### Task prompt
From the first line to the last, copy the data below word for word.

-------- Supplied material

0.7548, 0.524, 0.5471], ["O", 0.2909, 0.3633, 0.4462], ["Sc", 0.9776, 0.3225, 0.8917], ["O", 0.1493, 0.1262, 0.4535], ["Si", 0.8789, 0.0288, 0.7066], ["Sc", 0.3742, 0.895, 0.7685], ["O", 0.7622, 0.0231, 0.7332], ["O", 0.299, 0.8151, 0.4731]]}, "definitions": "The barrier for holes is the channel's valence edge less the insulator's, and that for electrons is the insulator's conduction edge less the channel's. By our own rule, the glass's valence edge passes over one filled level for every 20 anions, which in oxides usually puts it 0.2 to 0.7 eV under the highest, and with nitrogen can put it further. Its conduction edge passes over up to as many empty levels that are spread over fewer than ten atoms.", "run_times": ["r²SCAN and HSE06 on the channel's crystal in our DFT code (8 atoms): 46 s on 16 vCPUs (Intel Xeon).", "melt, quench and vibrations of the glass with PET-MAD, 6 runs (110 atoms): 1,724 to 2,504 s each on 4 vCPUs (AMD EPYC).", "r²SCAN relaxation of the glass in our DFT code, 6 runs (110 atoms): 144 to 370 s each on 16 vCPUs (AMD EPYC, Intel Xeon).", "levels of the glass in our DFT code, once with HSE06 and twice with dielectric-dependent PBE0, 6 runs (110 atoms): 204 to 1,012 s each on 16 vCPUs (AMD EPYC).", "melt and quench of the insulator on the channel with PET-MAD, 10 runs (243 atoms): 618 to 1,673 s each on 16 vCPUs (AMD EPYC, Intel Xeon).", "r²SCAN relaxation of the stack in our DFT code, 10 runs (243 atoms): 191 to 976 s each on 16 vCPUs (AMD EPYC, Intel Xeon)."]}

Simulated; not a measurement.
{"formula": "Sr2AgAu6Zn", "space_group": "C2/m", "property": "optical response and colour of a metal", "method": {"name": "r²SCAN", "program": "dft", "known_error": "In our tests on 21 metals, its reflectance near 633 nm missed the measured one by 4 percentage points in the median, but by 19 to 28 in copper, TiN and AuAl₂, and in an earlier test by 38 in VN."}, "notes": ["The spectrum is that of independent particles, without local fields or spin–orbit coupling. The free electrons' damping isn't calculated, but taken as 0.1 eV. The transitions between bands are smeared by 0.1 eV, and their lifetimes, which would smooth peaks and dips, are left out.", "A reflectance is a flat surface's at normal incidence, and the colour is that of its mirror reflection in daylight. They and ε are means over polarisations. The film is free-standing and has that mean ε, and the sunlight is AM1.5G. The sphere is far smaller than the wavelength, and a value for a range is a mean over photon energy. The dip is the lowest clear local minimum from 390 to 750 nm, and its place is only rough.", "r²SCAN puts the filled d bands of Au too high, so any transitions from them begin too low, in a true metal by some tenths of an eV.", "The lowest plasmon is taken as the first energy at which ε₁ rises through zero with an ε₂ under 2, or under 5 if that zero is sharp."], "values": {"unscreened_plasma_energy_of_free_electrons_eV": 4.16, "least_unscreened_plasma_energy_over_polarisations_eV": 3.41, "polarisation_of_plasmon_and_onset": "in the direction in which the crystal conducts best", "lowest_plasmon_eV": null, "interband_onset_eV": null, "reflectance_percent": {"450 nm": 56, "550 nm": 63, "633 nm": 61, "650 nm": 60}, "permittivity_at_633_nm": {"ε1": -7.5, "ε2": 19}, "dip_in_reflectance": {"wavelength_nm": 740, "reflectance_percent": 58}, "interband_ε2": {"0.5 eV": 57, "0.75 eV": 34, "1 eV": 24, "1.25 eV": 24, "1.5 eV": 20, "2 eV": 18, "3 eV": 6.2, "5 eV": 4.5}, "plasmonic_quality_−ε1/ε2_at_633_nm": 0.4, "colour_CIELAB": {"L*": 83, "a*": -4, "b*": 6, "C*": 7}, "sunlight_absorbed_by_an_opaque_piece_percent": 38, "daylight_through_a_10_nm_film_percent": 30, "width_of_hyperbolic_range_eV": 0.0, "absorption_of_a_small_sphere_in_water_um2_per_um3": {"400 to 700 nm": 27, "700 to 1350 nm": 6.2}, "mean_interband_ε2_from_800_to_2500_nm": 29}, "structure": {"cell": {"a": 12.783, "b": 5.495, "c": 9.096, "beta": 132.5}, "sites": [["Sr", "4i", 0.2608, 0, 0.8072], ["Ag", "2a", 0, 0, 0], ["Au", "4i", 0.2512, 0, 0.3959], ["Au", "8j", -0.0027, 0.249, 0.7359], ["Zn", "2d", 0, 0.5, 0.5]], "relaxed_in": "r²SCAN", "starting_structure": "a calculated one from the Alexandria database"}, "ground_state": {"method": "r²SCAN", "program": "dft", "energy_above_hull_meV_per_atom": 89, "magnetic_order": "none"}, "notes_on_the_results": {"notes": ["The free electrons' plasma energy is 4.16 eV (4.9 along b, 4.0 at 15° from c and 3.4 at 58° from a). The plasmon is given for light polarised in the direction in which the crystal conducts best. That polarisation's ε₁ first rises through zero at 7.39 eV, but with an ε₂ of 2.0 that is too damped to count as a plasmon. With such a loss a zero counts only if its width is under a fifth of its energy, and this one's width is 3.54 eV. That polarisation has no plasmon up to 22 eV.", "For light polarised in the direction in which the crystal conducts best, the ε₂ of the transitions between bands is already over 1 at 0.3 eV, the lowest energy that is looked at, so no onset is given.", "At 633 nm, by axis, ε is −11 + 20i along b, −7.8 + 23i nearly perpendicular to the bc plane and −4.1 + 14i at 5° from c. Depending on the polarisation, the reflectance runs from 54 to 66%, a contrast of 11 points by the unrounded values.", "The absorption of a small sphere of it in water has no strong, clear peak between 0.5 and 5 eV, but rises to 85 μm² per μm³ by 5 eV. The sphere's plasmon needs ε₁ near −3.5 and a small ε₂.", "From 4.71 eV to 5.69 eV, ε₁ is negative for one polarisation and positive for another, and that is the widest of several such stretches. But to count as hyperbolic it has to be larger in size than ε₂ in both, and no such range is 0.05 eV wide. Within that stretch it comes nearest at 5.36 eV, where ε is −1.3 + 3.7i nearly perpendicular to the bc plane and 0.27 + 4.3i at 8° from c."]}, "run_times": {"this_property": ["r²SCAN single point with independent-particle optics (10 atoms, 256 k-points, 128-point k-mesh for the optics, 160 bands, k·p interpolation between the k-points): 59 s on 16 vCPUs (Intel Xeon)."]}}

----------------

### Solution for this exercise
0.7548, 0.524, 0.5471], ["O", 0.2909, 0.3633, 0.4462], ["Sc", 0.9776, 0.3225, 0.8917], ["O", 0.1493, 0.1262, 0.4535], ["Si", 0.8789, 0.0288, 0.7066], ["Sc", 0.3742, 0.895, 0.7685], ["O", 0.7622, 0.0231, 0.7332], ["O", 0.299, 0.8151, 0.4731]]}, "definitions": "The barrier for holes is the channel's valence edge less the insulator's, and that for electrons is the insulator's conduction edge less the channel's. By our own rule, the glass's valence edge passes over one filled level for every 20 anions, which in oxides usually puts it 0.2 to 0.7 eV under the highest, and with nitrogen can put it further. Its conduction edge passes over up to as many empty levels that are spread over fewer than ten atoms.", "run_times": ["r²SCAN and HSE06 on the channel's crystal in our DFT code (8 atoms): 46 s on 16 vCPUs (Intel Xeon).", "melt, quench and vibrations of the glass with PET-MAD, 6 runs (110 atoms): 1,724 to 2,504 s each on 4 vCPUs (AMD EPYC).", "r²SCAN relaxation of the glass in our DFT code, 6 runs (110 atoms): 144 to 370 s each on 16 vCPUs (AMD EPYC, Intel Xeon).", "levels of the glass in our DFT code, once with HSE06 and twice with dielectric-dependent PBE0, 6 runs (110 atoms): 204 to 1,012 s each on 16 vCPUs (AMD EPYC).", "melt and quench of the insulator on the channel with PET-MAD, 10 runs (243 atoms): 618 to 1,673 s each on 16 vCPUs (AMD EPYC, Intel Xeon).", "r²SCAN relaxation of the stack in our DFT code, 10 runs (243 atoms): 191 to 976 s each on 16 vCPUs (AMD EPYC, Intel Xeon)."]}

Simulated; not a measurement.
{"formula": "Sr2AgAu6Zn", "space_group": "C2/m", "property": "optical response and colour of a metal", "method": {"name": "r²SCAN", "program": "dft", "known_error": "In our tests on 21 metals, its reflectance near 633 nm missed the measured one by 4 percentage points in the median, but by 19 to 28 in copper, TiN and AuAl₂, and in an earlier test by 38 in VN."}, "notes": ["The spectrum is that of independent particles, without local fields or spin–orbit coupling. The free electrons' damping isn't calculated, but taken as 0.1 eV. The transitions between bands are smeared by 0.1 eV, and their lifetimes, which would smooth peaks and dips, are left out.", "A reflectance is a flat surface's at normal incidence, and the colour is that of its mirror reflection in daylight. They and ε are means over polarisations. The film is free-standing and has that mean ε, and the sunlight is AM1.5G. The sphere is far smaller than the wavelength, and a value for a range is a mean over photon energy. The dip is the lowest clear local minimum from 390 to 750 nm, and its place is only rough.", "r²SCAN puts the filled d bands of Au too high, so any transitions from them begin too low, in a true metal by some tenths of an eV.", "The lowest plasmon is taken as the first energy at which ε₁ rises through zero with an ε₂ under 2, or under 5 if that zero is sharp."], "values": {"unscreened_plasma_energy_of_free_electrons_eV": 4.16, "least_unscreened_plasma_energy_over_polarisations_eV": 3.41, "polarisation_of_plasmon_and_onset": "in the direction in which the crystal conducts best", "lowest_plasmon_eV": null, "interband_onset_eV": null, "reflectance_percent": {"450 nm": 56, "550 nm": 63, "633 nm": 61, "650 nm": 60}, "permittivity_at_633_nm": {"ε1": -7.5, "ε2": 19}, "dip_in_reflectance": {"wavelength_nm": 740, "reflectance_percent": 58}, "interband_ε2": {"0.5 eV": 57, "0.75 eV": 34, "1 eV": 24, "1.25 eV": 24, "1.5 eV": 20, "2 eV": 18, "3 eV": 6.2, "5 eV": 4.5}, "plasmonic_quality_−ε1/ε2_at_633_nm": 0.4, "colour_CIELAB": {"L*": 83, "a*": -4, "b*": 6, "C*": 7}, "sunlight_absorbed_by_an_opaque_piece_percent": 38, "daylight_through_a_10_nm_film_percent": 30, "width_of_hyperbolic_range_eV": 0.0, "absorption_of_a_small_sphere_in_water_um2_per_um3": {"400 to 700 nm": 27, "700 to 1350 nm": 6.2}, "mean_interband_ε2_from_800_to_2500_nm": 29}, "structure": {"cell": {"a": 12.783, "b": 5.495, "c": 9.096, "beta": 132.5}, "sites": [["Sr", "4i", 0.2608, 0, 0.8072], ["Ag", "2a", 0, 0, 0], ["Au", "4i", 0.2512, 0, 0.3959], ["Au", "8j", -0.0027, 0.249, 0.7359], ["Zn", "2d", 0, 0.5, 0.5]], "relaxed_in": "r²SCAN", "starting_structure": "a calculated one from the Alexandria database"}, "ground_state": {"method": "r²SCAN", "program": "dft", "energy_above_hull_meV_per_atom": 89, "magnetic_order": "none"}, "notes_on_the_results": {"notes": ["The free electrons' plasma energy is 4.16 eV (4.9 along b, 4.0 at 15° from c and 3.4 at 58° from a). The plasmon is given for light polarised in the direction in which the crystal conducts best. That polarisation's ε₁ first rises through zero at 7.39 eV, but with an ε₂ of 2.0 that is too damped to count as a plasmon. With such a loss a zero counts only if its width is under a fifth of its energy, and this one's width is 3.54 eV. That polarisation has no plasmon up to 22 eV.", "For light polarised in the direction in which the crystal conducts best, the ε₂ of the transitions between bands is already over 1 at 0.3 eV, the lowest energy that is looked at, so no onset is given.", "At 633 nm, by axis, ε is −11 + 20i along b, −7.8 + 23i nearly perpendicular to the bc plane and −4.1 + 14i at 5° from c. Depending on the polarisation, the reflectance runs from 54 to 66%, a contrast of 11 points by the unrounded values.", "The absorption of a small sphere of it in water has no strong, clear peak between 0.5 and 5 eV, but rises to 85 μm² per μm³ by 5 eV. The sphere's plasmon needs ε₁ near −3.5 and a small ε₂.", "From 4.71 eV to 5.69 eV, ε₁ is negative for one polarisation and positive for another, and that is the widest of several such stretches. But to count as hyperbolic it has to be larger in size than ε₂ in both, and no such range is 0.05 eV wide. Within that stretch it comes nearest at 5.36 eV, where ε is −1.3 + 3.7i nearly perpendicular to the bc plane and 0.27 + 4.3i at 8° from c."]}, "run_times": {"this_property": ["r²SCAN single point with independent-particle optics (10 atoms, 256 k-points, 128-point k-mesh for the optics, 160 bands, k·p interpolation between the k-points): 59 s on 16 vCPUs (Intel Xeon)."]}}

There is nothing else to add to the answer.